* _YOUR INSTRUCTIONS_
Please copy every line with the string "average" from the entries below.

====== GIVEN INFORMATION ======

First-principles data

Q: What does r2SCAN give for an O atom (bonded to 1 In, 1 Ga and 1 Zn; 3.04 Å from the defect) at an O vacancy (charge 0; the missing O was bonded to 1 In, 1 Ga and 2 Zn; nearest metals Ga at 1.6 Å, Zn at 1.9 Å, Zn at 2.5 Å, In at 2.5 Å and Ga at 3.5 Å) in a-InGaZnO4 cooled at a rate of 3 × 10¹² K/s (remark: not checked against measurements; a learned potential made the glass; with the core hole its sign may differ)?
A: The initial-state O 1s core-level binding energy shift relative to the O average in the defect-free film is 0.51 eV and the defect-induced initial-state shift in the O 1s binding energy of the same atom is 0.20 eV.

Task: estimate the r2SCAN result for an O atom (bonded to 3 In and 1 Ga; 2.52 Å from the defect) at an O vacancy holding one H (charge -1; as H on metal; the missing O was bonded to 4 In; nearest metals In at 1.8 Å, In at 2.0 Å, In at 2.6 Å, In at 2.8 Å and In at 3.4 Å) in amorphous multicomponent oxide with In, Ga and Zn cations in a mole ratio of 4:1:1 (remark: not checked against measurements; a learned potential made the glass; it may ionize in a larger cell; metals trap two of the electrons, and in HSE06 such forms are almost never as stable as charge +1; without the cell's charged background, about 0.2 eV higher per unit of positive charge; with the core hole its sign may differ).
Answer: initial-state O 1s core-level binding energy shift relative to the O average in the defect-free film 0.32 eV and defect-induced initial-state shift in the O 1s binding energy of the same atom 0.15 eV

Calculated properties

crystal	symmetry	method	remark	result	measured
Ca3Mo2Si3O12	Ia-3d	r2SCAN+U	-	largest atomic moment 1.77 μB; magnetisation 0.00 T; lead of parallel spins over the best other order -4 meV per magnetic atom	-
Au2Ir2Ti3	I4/mmm	r2SCAN meta-GGA	the magnetic order is undecided	largest atomic moment 0.59 μB; magnetisation 0.15 T; size of the spin polarisation at Fermi level 14 %; lead of parallel spins over the best other order 4 meV per magnetic atom	-
Al3CuTi2	R-3m	r2SCAN meta-GGA	-	largest atomic moment 0.73 μB; magnetisation 0.23 T; size of the spin polarisation at Fermi level 41 %; lead of parallel spins over the best other order 13 meV per magnetic atom	-
MnSi2 (manganese disilicide)	Fddd	r2SCAN meta-GGA	-	largest atomic moment 1.55 μB; magnetisation 0.00 T; size of the spin polarisation at Fermi level 0.00 %; lead of parallel spins over the best other order -12.3 meV per magnetic atom	-
AuCu8Ba7Si16O48	P1	HSE06 hybrid DFT	the magnetic order is undecided	largest atomic moment 0.74 μB; magnetisation 0.01 T	-
Al2Ni3GeSe4	P6_3/mmc	r2SCAN+rVV10	-	largest atomic moment 0.62 μB; magnetisation 0.00 T; size of the spin polarisation at Fermi level 0.00 %; lead of parallel spins over the best other order -28 meV per magnetic atom	-
AlWFe2	Fm-3m	GGA-PBEsol	-	largest atomic moment 0.90 μB; magnetisation 0.00 T; size of the spin polarisation at Fermi level 0.00 %; lead of parallel spins over the best other order -25 meV per magnetic atom	-
Sn2Ru6Mn3Sb	P-3m1	r2SCAN meta-GGA	-	largest atomic moment 3.72 μB; magnetisation 0.00 T; size of the spin polarisation at Fermi level 0.00 %; lead of parallel spins over the best other order -99 meV per magnetic atom	-
MnSr2GeO6	Fm-3m	r2SCAN+rVV10	-	largest atomic moment 2.43 μB; magnetisation 0.00 T; lead of parallel spins over the best other order -18.6 meV per magnetic atom	-
quaternary Heusler SnRhCoMn	-	r2SCAN meta-GGA	-	largest atomic moment 3.72 μB; magnetisation 1.04 T; size of the spin polarisation at Fermi level 43 %; lead of parallel spins over the best other order 145 meV per magnetic atom	saturation moment per atom = 1.208 μB (5 K, SQUID magnetometry)
Zr8C3Se6	P21/m	r2SCAN meta-GGA	-	largest atomic moment 0.44 μB; magnetisation 0.00 T; size of the spin polarisation at Fermi level 0.00 %; lead of parallel spins over the best other order -11 meV per magnetic atom	-
Ru4HgTl3O14	R-3m	r2SCAN meta-GGA	the magnetic order is undecided	largest atomic moment 1.20 μB; magnetisation 0.19 T; size of the spin polarisation at Fermi level 39 %; lead of parallel spins over the best other order -39 meV per magnetic atom	-
MnIn31As31Te	R3m	r2SCAN+rVV10	-	largest atomic moment 4.17 μB; magnetisation 0.00 T; lead of parallel spins over the best other order -2 meV per magnetic atom	-
Mo17MnS36	Amm2	HSE06+D3	the magnetic order is undecided	largest atomic moment 2.54 μB; magnetisation 0.01 T	-
TcBa2O5	Pnma	r2SCAN meta-GGA	-	largest atomic moment 0.43 μB; magnetisation 0.00 T	-
CsPt3O6	Cmcm	r2SCAN meta-GGA	-	largest atomic moment 0.45 μB; magnetisation 0.00 T; lead of parallel spins over the best other order -4 meV per magnetic atom	-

======

* _TASK SOLUTION_
A: The initial-state O 1s core-level binding energy shift relative to the O average in the defect-free film is 0.51 eV and the defect-induced initial-state shift in the O 1s binding energy of the same atom is 0.20 eV.
Answer: initial-state O 1s core-level binding energy shift relative to the O average in the defect-free film 0.32 eV and defect-induced initial-state shift in the O 1s binding energy of the same atom 0.15 eV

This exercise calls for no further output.